Your objective ::
Although the data below holds other lines too, output only those from the line with "When Al4N2AsSb (space" up to and including the line with "longitudinal force constant", exactly as they appear.

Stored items
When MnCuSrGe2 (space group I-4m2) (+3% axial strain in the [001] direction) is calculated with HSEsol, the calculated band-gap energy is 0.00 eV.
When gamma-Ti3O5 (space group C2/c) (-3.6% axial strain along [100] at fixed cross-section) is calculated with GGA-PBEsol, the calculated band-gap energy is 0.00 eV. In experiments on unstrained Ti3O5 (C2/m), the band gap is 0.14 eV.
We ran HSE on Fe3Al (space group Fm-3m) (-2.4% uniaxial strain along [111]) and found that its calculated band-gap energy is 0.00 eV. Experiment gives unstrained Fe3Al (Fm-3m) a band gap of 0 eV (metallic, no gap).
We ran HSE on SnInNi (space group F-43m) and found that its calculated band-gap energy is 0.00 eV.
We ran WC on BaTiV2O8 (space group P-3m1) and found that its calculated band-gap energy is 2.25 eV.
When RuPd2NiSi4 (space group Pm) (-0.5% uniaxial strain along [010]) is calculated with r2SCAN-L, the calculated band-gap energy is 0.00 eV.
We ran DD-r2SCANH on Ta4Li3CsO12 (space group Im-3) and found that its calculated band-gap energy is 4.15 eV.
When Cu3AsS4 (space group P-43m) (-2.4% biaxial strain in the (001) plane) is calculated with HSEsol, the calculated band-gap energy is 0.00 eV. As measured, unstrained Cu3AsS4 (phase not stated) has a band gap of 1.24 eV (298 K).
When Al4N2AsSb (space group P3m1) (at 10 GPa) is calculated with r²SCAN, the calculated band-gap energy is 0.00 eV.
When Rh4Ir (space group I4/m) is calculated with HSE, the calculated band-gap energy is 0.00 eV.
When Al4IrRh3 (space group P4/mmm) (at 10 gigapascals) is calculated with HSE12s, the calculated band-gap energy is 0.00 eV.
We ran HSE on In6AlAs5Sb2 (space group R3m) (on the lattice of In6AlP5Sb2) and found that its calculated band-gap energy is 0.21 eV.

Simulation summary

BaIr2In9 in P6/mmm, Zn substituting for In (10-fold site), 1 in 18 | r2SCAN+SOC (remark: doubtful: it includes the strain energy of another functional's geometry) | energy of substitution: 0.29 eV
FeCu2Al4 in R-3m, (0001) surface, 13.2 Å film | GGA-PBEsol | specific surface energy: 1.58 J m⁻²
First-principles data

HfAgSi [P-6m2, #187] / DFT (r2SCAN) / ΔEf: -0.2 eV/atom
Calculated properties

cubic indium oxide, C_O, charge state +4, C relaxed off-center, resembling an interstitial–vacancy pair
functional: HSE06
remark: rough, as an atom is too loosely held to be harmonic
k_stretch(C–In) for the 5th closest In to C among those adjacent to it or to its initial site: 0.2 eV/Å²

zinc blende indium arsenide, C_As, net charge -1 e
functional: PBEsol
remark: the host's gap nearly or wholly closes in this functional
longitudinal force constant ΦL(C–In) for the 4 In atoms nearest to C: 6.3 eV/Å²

---

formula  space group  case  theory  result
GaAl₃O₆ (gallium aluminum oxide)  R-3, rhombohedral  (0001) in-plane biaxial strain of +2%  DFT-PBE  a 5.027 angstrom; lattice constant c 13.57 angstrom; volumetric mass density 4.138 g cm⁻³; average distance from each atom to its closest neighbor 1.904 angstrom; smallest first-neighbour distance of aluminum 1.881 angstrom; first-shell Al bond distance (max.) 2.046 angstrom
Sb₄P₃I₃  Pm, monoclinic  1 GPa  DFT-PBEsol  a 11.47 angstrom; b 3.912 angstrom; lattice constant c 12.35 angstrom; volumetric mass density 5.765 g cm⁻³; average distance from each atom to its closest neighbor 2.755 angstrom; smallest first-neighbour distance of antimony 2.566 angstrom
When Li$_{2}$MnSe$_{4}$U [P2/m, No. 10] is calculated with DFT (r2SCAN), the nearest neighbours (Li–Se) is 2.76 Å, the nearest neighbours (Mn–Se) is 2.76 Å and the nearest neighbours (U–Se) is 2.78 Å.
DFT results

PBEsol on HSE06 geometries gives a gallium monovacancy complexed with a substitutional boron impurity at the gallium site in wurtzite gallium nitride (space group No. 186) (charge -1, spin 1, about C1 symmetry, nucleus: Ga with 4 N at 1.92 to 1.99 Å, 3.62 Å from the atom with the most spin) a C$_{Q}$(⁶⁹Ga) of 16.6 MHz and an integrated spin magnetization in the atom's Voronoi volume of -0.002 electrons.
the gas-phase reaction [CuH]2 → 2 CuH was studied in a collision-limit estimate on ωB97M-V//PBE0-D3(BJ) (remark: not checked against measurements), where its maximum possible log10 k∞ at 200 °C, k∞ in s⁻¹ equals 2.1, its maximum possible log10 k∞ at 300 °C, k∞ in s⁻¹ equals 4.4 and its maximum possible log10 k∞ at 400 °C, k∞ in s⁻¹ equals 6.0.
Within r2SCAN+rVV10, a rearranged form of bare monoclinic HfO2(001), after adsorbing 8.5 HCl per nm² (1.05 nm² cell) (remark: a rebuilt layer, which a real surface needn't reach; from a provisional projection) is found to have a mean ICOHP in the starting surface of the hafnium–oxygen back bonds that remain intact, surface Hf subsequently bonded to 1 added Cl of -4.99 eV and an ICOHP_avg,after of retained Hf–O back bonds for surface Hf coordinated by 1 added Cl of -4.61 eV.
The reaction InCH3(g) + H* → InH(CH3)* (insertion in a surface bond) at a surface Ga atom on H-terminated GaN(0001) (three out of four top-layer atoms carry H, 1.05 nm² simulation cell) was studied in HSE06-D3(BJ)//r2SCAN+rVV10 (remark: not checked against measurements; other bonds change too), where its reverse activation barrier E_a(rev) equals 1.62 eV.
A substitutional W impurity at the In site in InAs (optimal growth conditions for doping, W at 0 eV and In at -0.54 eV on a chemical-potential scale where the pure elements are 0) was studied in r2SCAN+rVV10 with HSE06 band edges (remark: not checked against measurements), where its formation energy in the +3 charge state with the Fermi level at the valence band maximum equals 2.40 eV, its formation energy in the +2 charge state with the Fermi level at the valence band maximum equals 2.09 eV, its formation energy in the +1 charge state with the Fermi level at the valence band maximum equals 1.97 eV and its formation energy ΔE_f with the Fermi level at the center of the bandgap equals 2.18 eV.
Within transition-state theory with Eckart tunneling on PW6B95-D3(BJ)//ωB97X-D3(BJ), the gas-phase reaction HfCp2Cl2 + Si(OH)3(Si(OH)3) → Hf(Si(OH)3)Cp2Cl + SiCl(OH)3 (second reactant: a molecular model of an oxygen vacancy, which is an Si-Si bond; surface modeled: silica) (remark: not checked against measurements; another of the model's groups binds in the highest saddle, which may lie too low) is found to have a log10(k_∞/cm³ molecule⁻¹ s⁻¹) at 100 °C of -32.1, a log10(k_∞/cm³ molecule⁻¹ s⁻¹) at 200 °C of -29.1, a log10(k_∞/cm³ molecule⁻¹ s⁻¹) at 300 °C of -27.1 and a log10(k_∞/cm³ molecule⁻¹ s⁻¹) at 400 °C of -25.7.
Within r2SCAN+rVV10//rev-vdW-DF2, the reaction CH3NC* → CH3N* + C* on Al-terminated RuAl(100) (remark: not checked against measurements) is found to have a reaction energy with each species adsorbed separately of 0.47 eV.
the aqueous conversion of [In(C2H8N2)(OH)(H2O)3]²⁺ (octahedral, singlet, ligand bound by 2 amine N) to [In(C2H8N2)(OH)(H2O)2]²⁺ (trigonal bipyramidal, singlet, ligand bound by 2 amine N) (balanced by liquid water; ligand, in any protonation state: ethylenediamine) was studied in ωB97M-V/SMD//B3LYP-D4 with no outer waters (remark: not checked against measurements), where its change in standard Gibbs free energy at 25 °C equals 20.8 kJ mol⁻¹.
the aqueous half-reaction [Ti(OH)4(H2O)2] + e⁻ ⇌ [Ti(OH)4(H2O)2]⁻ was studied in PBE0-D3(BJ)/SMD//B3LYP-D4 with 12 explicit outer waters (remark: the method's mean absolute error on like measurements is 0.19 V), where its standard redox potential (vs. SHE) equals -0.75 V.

Response ::
When Al4N2AsSb (space group P3m1) (at 10 GPa) is calculated with r²SCAN, the calculated band-gap energy is 0.00 eV.
When Rh4Ir (space group I4/m) is calculated with HSE, the calculated band-gap energy is 0.00 eV.
When Al4IrRh3 (space group P4/mmm) (at 10 gigapascals) is calculated with HSE12s, the calculated band-gap energy is 0.00 eV.
We ran HSE on In6AlAs5Sb2 (space group R3m) (on the lattice of In6AlP5Sb2) and found that its calculated band-gap energy is 0.21 eV.

Simulation summary

BaIr2In9 in P6/mmm, Zn substituting for In (10-fold site), 1 in 18 | r2SCAN+SOC (remark: doubtful: it includes the strain energy of another functional's geometry) | energy of substitution: 0.29 eV
FeCu2Al4 in R-3m, (0001) surface, 13.2 Å film | GGA-PBEsol | specific surface energy: 1.58 J m⁻²
First-principles data

HfAgSi [P-6m2, #187] / DFT (r2SCAN) / ΔEf: -0.2 eV/atom
Calculated properties

cubic indium oxide, C_O, charge state +4, C relaxed off-center, resembling an interstitial–vacancy pair
functional: HSE06
remark: rough, as an atom is too loosely held to be harmonic
k_stretch(C–In) for the 5th closest In to C among those adjacent to it or to its initial site: 0.2 eV/Å²

zinc blende indium arsenide, C_As, net charge -1 e
functional: PBEsol
remark: the host's gap nearly or wholly closes in this functional
longitudinal force constant ΦL(C–In) for the 4 In atoms nearest to C: 6.3 eV/Å²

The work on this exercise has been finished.